The conference announced a six-year, $270 million media rights deal for football and basketball with CBS Sports and Fox on Thursday that could be worth several hundred thousand dollars annually to UH as a football-only member, though figures were not yet available, officials said.
That would be in addition to what UH receives from Spectrum when their renewal agreement is concluded later this month.
Conference officials declined to provide an immediate breakdown of the member distribution and UH athletic director David Matlin said in a text, “Until the (Spectrum) deal is done it can’t be accurately answered.”
As a condition of its 2011 membership agreement, UH has received only its local rights fees from Spectrum, which began at $2.3 million annually and have reached approximately $2.6 million.
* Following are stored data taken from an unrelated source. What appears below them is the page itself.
Relaxed crystal structures

MoO(SO4) (P4/n), relaxed in r2SCAN+D4:
{"group": "P4/n", "origin": 2, "cell": {"a": 6.417, "c": 3.822}, "sites": [["Mo", "2c", 0.25, 0.25, 0.2959], ["S", "2b", 0.25, 0.75, 0.5], ["O", "2c", 0.25, 0.25, 0.79], ["O", "8g", 0.309, 0.5706, 0.28]]}

Mo2CF2 (P-3m1), relaxed in r2SCAN+D4:
{"group": "P-3m1", "cell": {"a": 3.284, "c": 6.388}, "sites": [["C", "1a", 0, 0, 0], ["Mo", "2d", "1/3", "2/3", 0.1489], ["F", "2d", "1/3", "2/3", 0.6547]]}

WMoS4 (Pmma), relaxed in r2SCAN+D4:
{"group": "Pmma", "cell": {"a": 12.519, "b": 3.174, "c": 5.498}, "sites": [["Mo", "2e", 0.25, 0, 0.3321], ["W", "2f", 0.25, 0.5, 0.8344], ["S", "4i", 0.6258, 0, 0.3329], ["S", "4j", 0.6256, 0.5, 0.834]]}

MoNF (P63mc), relaxed in r2SCAN+D4:
{"group": "P6_3mc", "cell": {"a": 2.885, "c": 10.142}, "sites": [["Mo", "2b", "1/3", "2/3", 0.25], ["N", "2b", "1/3", "2/3", 0.6454], ["F", "2b", "1/3", "2/3", 0.8924]]}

Under its terms, UH would only receive a share of the revenue pool if all the other members’ shares exceeded UH’s Spectrum income.
In UH’s eight years of membership through the 2019 season, that did not come close to happening, as Boise State took home $2.9 million and the other 10 averaged approximately $1.1 million.
Under the new deal, Boise State, which has had a so-called “carve-out” deal that markets its games separately, is expected to receive significantly more than the rest of the conference. CBS will have the rights to the Broncos’ conference road games, while Fox gets the Boise home contests.
For the MWC, CBS will be the primary partner, with the first choice of 23 football games and up to 10 additional picks after Fox also picks 23 games. ESPN has been replaced by Fox and UH’s only appearances on ESPN will come in nonconference road or bowl games.
The MWC hopes to sell remaining games to a separate partner.
While the new deal will triple what most MWC teams receive, it still pales in comparison to the deals for Power 5 conference schools that receive $30 million to $50 million each.
MWC Commissioner Craig Thompson said the conference decided against a longer term deal.
“We implicitly and steadfastly said we would not entertain any discussion of a term longer than six years,” he said. “We weren’t willing to go eight, nine, 10 years or more just to inflate the numbers. We feel the next five years are going to bring change in the market … ”
“This is an exciting day for the Mountain West Conference,” Matlin said. “The six-year term and all linear broadcast highlight this deal. Hats off to the MW office and the MW TV subcommittee for finalizing this deal that will make our conference stronger.”